On 03/26/2010 03:28 PM, Scott Howard wrote:
> This is driving me crazy.  I install Ubuntu Server on a portable drive
> at home.  Fire it up on a wired network and check ifconfig.  It
> dutifully gives me the internal ip address from my router and is able to
> access the internet.  I then dutifully reboot the machine turning it off
> after everything is killed but before the reboot starts.
>
> The scene changes to my office where I turn on a different machine with
> no drives but the portable drive on the USB port.  Ubuntu server boots
> up and works just fine until I sudo ifconfig.  The internal loop shows
> 127.0.0.0 shows but the wired network ip address does not.
> Init.d/networking restart gets an eth0 no such device message.
>
> Ubuntu LiveCd on the office machine get the network and internet just
> fine.

Hi Scott,

I feel your pain, and have run into this before moving a CF disk between 
different embedded devices.

The problem is with udev.
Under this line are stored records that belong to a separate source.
Relaxed structures from a DFT study of an O vacancy near the interface of SiO2 on Si0.75Ge0.25(001) strained to Si

They can include metastable forms and reference structures, such as a clean host or a free molecule. Learned potentials proposed many of the starting structures, and made any amorphous part.

A periodic cell (Ge20H6O68Si113, charge +2, net moment 2 μB), relaxed in r2SCAN:
207
Lattice="10.8886 0 0 0 10.8886 0 0.5327 0.1803 30.2467" pbc="T T T"
O 8.3 2.655 0.219
O 2.802 8.148 0.176
Si 4.353 4.114 0.642
Si 3.933 9.261 0.647
Si 1.268 1.127 0.657
Si 7.215 1.522 0.739
Si 1.648 7.072 0.652
Si 9.417 3.73 0.776
Si 7.434 7.306 0.799
Si 9.115 9.015 0.791
Si 2.808 5.402 1.894
Si 5.652 2.738 2.027
Si 8.322 5.454 1.976
Si 0.078 8.16 2.014
Si 5.567 8.153 1.963
Si 2.829 10.873 1.98
Si 0.074 2.566 2.079
Si 8.27 10.812 2.075
Si 4.204 1.37 3.316
Si 1.486 4.018 3.302
Si 4.198 6.751 3.292
Si 6.976 4.103 3.386
Si 9.689 6.748 3.392
Si 1.463 9.521 3.358
Si 6.848 9.515 3.406
Si 9.619 1.263 3.456
Si 2.865 2.723 4.71
Si 2.861 8.147 4.681
Si 8.29 8.151 4.718
Si 8.31 2.719 4.76
Ge 0.137 5.357 4.766
Ge 5.536 5.415 4.755
Ge 0.11 10.813 4.827
Ge 5.503 10.882 4.785
Ge 1.506 1.369 6.147
Si 4.182 4.049 6.148
Ge 1.525 6.795 6.13
Si 4.151 9.482 6.144
Ge 6.931 1.378 6.162
Si 9.65 4.022 6.174
Ge 6.937 6.813 6.151
Si 9.606 9.459 6.176
Si 5.549 2.734 7.547
Si 2.868 5.419 7.549
Si 8.302 5.405 7.527
Si 11.001 8.134 7.531
Si 5.538 8.174 7.538
Si 2.839 10.854 7.54
Si 8.29 10.862 7.55
Si 11.007 2.701 7.567
Si 9.631 1.349 8.918
Si 4.18 1.368 8.867
Si 1.508 4.05 8.894
Si 6.943 4.066 8.897
Si 4.199 6.812 8.91
Si 9.646 6.776 8.878
Si 1.473 9.495 8.887
Si 6.911 9.518 8.895
Si 8.293 8.148 10.231
Si 2.881 2.726 10.283
Si 8.295 2.733 10.303
Ge 5.573 5.428 10.303
Ge 11.003 5.394 10.28
Si 2.847 8.185 10.289
Ge 10.995 10.846 10.307
Ge 5.522 10.9 10.278
Ge 1.529 1.363 11.686
Ge 6.882 1.413 11.705
Si 4.215 4.062 11.698
Si 9.652 4.057 11.706
Ge 1.509 6.781 11.679
Ge 6.973 6.824 11.704
Si 9.593 9.464 11.65
Si 4.161 9.562 11.685
Si 10.937 8.099 13.021
Si 5.557 8.238 13.013
Si 8.222 10.825 12.992
Si 11.037 2.716 13.066
Si 2.907 5.426 13.084
Si 8.336 5.428 13.112
Si 5.535 2.782 13.177
Si 2.858 10.901 13.15
Si 9.597 1.292 14.258
Si 1.419 9.43 14.324
Si 1.549 4.058 14.425
Si 4.26 6.891 14.375
Si 6.88 9.541 14.436
Si 6.975 4.136 14.514
Si 9.649 6.799 14.51
Si 4.179 1.425 14.569
Si 10.896 10.758 15.596
Si 8.379 2.66 15.722
Si 2.809 8.168 15.718
Ge 11.093 5.419 15.844
Ge 5.763 5.75 15.843
Si 8.285 8.241 15.806
Ge 5.584 10.936 15.919
Si 3.02 2.974 15.968
O 1.073 0.908 16.284
Si 10.082 3.623 17.005
Si 4.205 4.613 17.091
Si 1.82 6.591 17.146
Si 3.956 9.638 17.101
Si 9.426 9.774 17.12
Si 7.302 1.179 17.179
Si 0.808 2 17.456
O 2.317 2.619 17.466
Ge 6.934 7.209 17.471
O 3.029 5.615 17.667
O 8.37 10.917 17.666
H 3.02 10.562 17.799
O 5.029 3.987 18.344
H 9.661 3.983 18.37
O 10.007 8.997 18.444
O 6.821 2.034 18.484
O 1.123 7.248 18.46
Si 5.359 8.605 18.606
O 11.183 1.177 18.755
Si 6.346 3.454 19.103
O 7.571 4.523 19.105
O 9.604 6.445 19.173
Si 10.645 7.699 19.188
Si 8.016 6.078 19.326
O 5.981 9.887 19.448
O 4.774 7.574 19.75
Si 10.945 1.221 20.351
O 5.892 3.236 20.623
O 11.035 8.145 20.695
O 9.367 1.165 20.773
O 0.718 2.596 20.847
O 7.704 6.432 20.895
Si 5.679 10.456 20.942
O 4.758 0.885 20.984
O 0.746 10.773 20.974
O 3.302 3.003 21.267
Si 4.541 7.754 21.346
Si 4.783 2.426 21.465
O 1.598 4.973 21.585
O 7.09 10.832 21.615
O 3.03 7.293 21.682
O 4.862 9.295 21.737
Si 10.995 9.449 21.651
Si 1.802 3.355 21.76
Si 8.632 0.255 21.907
O 9.435 9.739 22.007
O 5.522 6.824 22.227
Si 7.025 6.275 22.351
Si 2.355 6.071 22.493
O 7.004 4.752 22.897
O 5.311 2.609 22.991
O 0.904 9.166 23.026
O 8.726 0.999 23.338
O 1.503 2.847 23.268
O 3.512 5.241 23.275
O 7.797 7.2 23.461
O 1.397 6.665 23.649
Si 6.249 3.643 23.812
H 1.971 3.268 23.996
Si 0.805 8.06 24.188
O 10.156 7.755 24.548
Si 8.038 1.364 24.742
O 7.34 2.811 24.653
Si 3.904 5.131 24.825
Si 8.602 7.599 24.777
O 5.328 4.397 24.911
O 6.919 0.237 25.145
O 2.702 4.247 25.489
O 4.052 6.586 25.499
O 1.544 8.557 25.523
O 8.102 8.876 25.622
O 5.544 8.784 25.822
O 9.196 1.51 25.872
O 8.409 6.337 25.863
Si 6.817 9.781 26.038
Si 10.731 1.339 26.375
O 0.624 2.792 26.402
H 2.784 10.596 26.363
Si 4.673 7.624 26.561
Si 1.956 3.626 26.781
Si 2.248 9.293 26.779
Si 8.762 5.947 27.326
O 3.45 8.337 27.324
O 3.025 2.688 27.541
O 5.598 6.768 27.614
O 6.833 10.234 27.593
O 5.297 4.083 27.657
O 1.552 4.883 27.716
O 10.639 0.777 27.909
O 10.192 6.214 27.892
O 5.205 1.413 28.043
O 1.207 9.472 28.004
O 7.646 5.209 28.135
Si 4.457 2.818 28.268
Si 5.993 5.375 28.324
Si 6.079 0.225 28.723
Si 0.568 5.555 28.779
Si 11.113 10.435 28.847
O 9.888 9.539 29.425
O 1.36 6.691 29.573
H 7.716 7.296 29.581
O 5.103 10.125 29.55
O 7.171 0.933 29.669
O 10.744 4.455 29.69
H 2.289 2.121 29.789
O 4.259 3.192 29.835
O 5.718 5.367 29.914
O 0.911 11.005 30.195

A periodic cell (Ge20H6O68Si113, charge +1, net moment 1 μB), relaxed in r2SCAN:
207
Lattice="10.8886 0 0 0 10.8886 0 0.5327 0.1803 30.2467" pbc="T T T"
O 2.804 8.2 0.138
O 8.339 2.712 0.234
Si 4.422 4.08 0.554
Si 1.638 7.112 0.571
Si 3.934 9.317 0.601
Si 1.292 1.325 0.697
Si 7.251 1.571 0.73
Si 7.471 7.385 0.684
Si 9.159 9.14 0.664
Si 9.463 3.771 0.826
Si 2.825 5.401 1.785
Si 2.827 0.049 1.945
Si 8.334 5.54 1.928
Si 0.09 8.233 1.942
Si 5.595 8.193 1.898
Si 5.684 2.773 2.028
Si 8.297 10.848 2.063
Si 0.05 2.607 2.193
Si 4.208 6.767 3.207
Si 4.221 1.406 3.297
Si 1.517 4.081 3.289
Si 9.703 6.822 3.343
Si 1.473 9.567 3.316
Si 7.006 4.161 3.355
Si 6.858 9.545 3.369
Si 9.606 1.272 3.502
Si 2.878 8.17 4.625
Si 2.883 2.764 4.694
Ge 0.15 5.425 4.732
Ge 5.538 5.454 4.718
Si 8.3 8.191 4.696
Si 8.307 2.764 4.763
Ge 0.127 10.822 4.833
Ge 5.517 10.911 4.762
Ge 1.522 1.401 6.131
Si 4.2 4.083 6.131
Si 9.671 4.068 6.149
Ge 1.542 6.839 6.107
Ge 6.946 6.841 6.123
Si 4.162 9.501 6.11
Ge 6.931 1.41 6.154
Si 9.614 9.478 6.175
Si 11.018 2.733 7.548
Si 5.551 2.761 7.541
Si 2.876 5.45 7.53
Si 8.309 5.432 7.51
Si 5.546 8.197 7.519
Si 11.012 8.155 7.526
Si 2.851 10.873 7.519
Si 8.296 10.891 7.539
Si 4.188 1.384 8.858
Si 9.642 1.375 8.905
Si 1.52 4.073 8.881
Si 6.955 4.085 8.887
Si 4.208 6.833 8.898
Si 9.656 6.793 8.87
Si 1.485 9.518 8.877
Si 6.92 9.537 8.883
Si 8.299 8.164 10.222
Si 2.885 2.741 10.273
Si 8.302 2.748 10.295
Ge 5.578 5.442 10.291
Ge 11.009 5.408 10.273
Si 2.853 8.201 10.279
Ge 5.528 10.914 10.271
Ge 11.001 10.865 10.295
Si 9.602 9.475 11.645
Ge 1.537 1.374 11.68
Ge 6.893 1.419 11.705
Si 4.223 4.071 11.693
Si 9.659 4.066 11.702
Ge 1.518 6.794 11.677
Ge 6.98 6.834 11.697
Si 4.169 9.57 11.681
Si 10.943 8.108 13.021
Si 5.558 8.239 13.008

When your Linux system boots, the udev 
subsystem enumerates your hardware and sets up some dynamic rules files. 
What it's doing is noticing that the MAC address of your ethernet device 
has changed, and rather than overwriting it, it is creating a new ethX 
device. Your networking scripts, on the other hand, are trying to bring 
up eth0 specifically.

Look in your /etc/udev/rules.d/ directory for a file named 
"persistent-net.rules" or thereabouts. If inside that file you see 
entries for multiple ethernet interfaces (e.g, eth0, eth1, eth2, etc), 
and you only have one wired NIC in each of your machines, then you have 
confirmed that this is the source of the problem.

The solution I've used (which may not be the Right Way to do it) is to 
delete this rules file and reboot. The file will get regenerated again 
and will use your current NIC as eth0 again.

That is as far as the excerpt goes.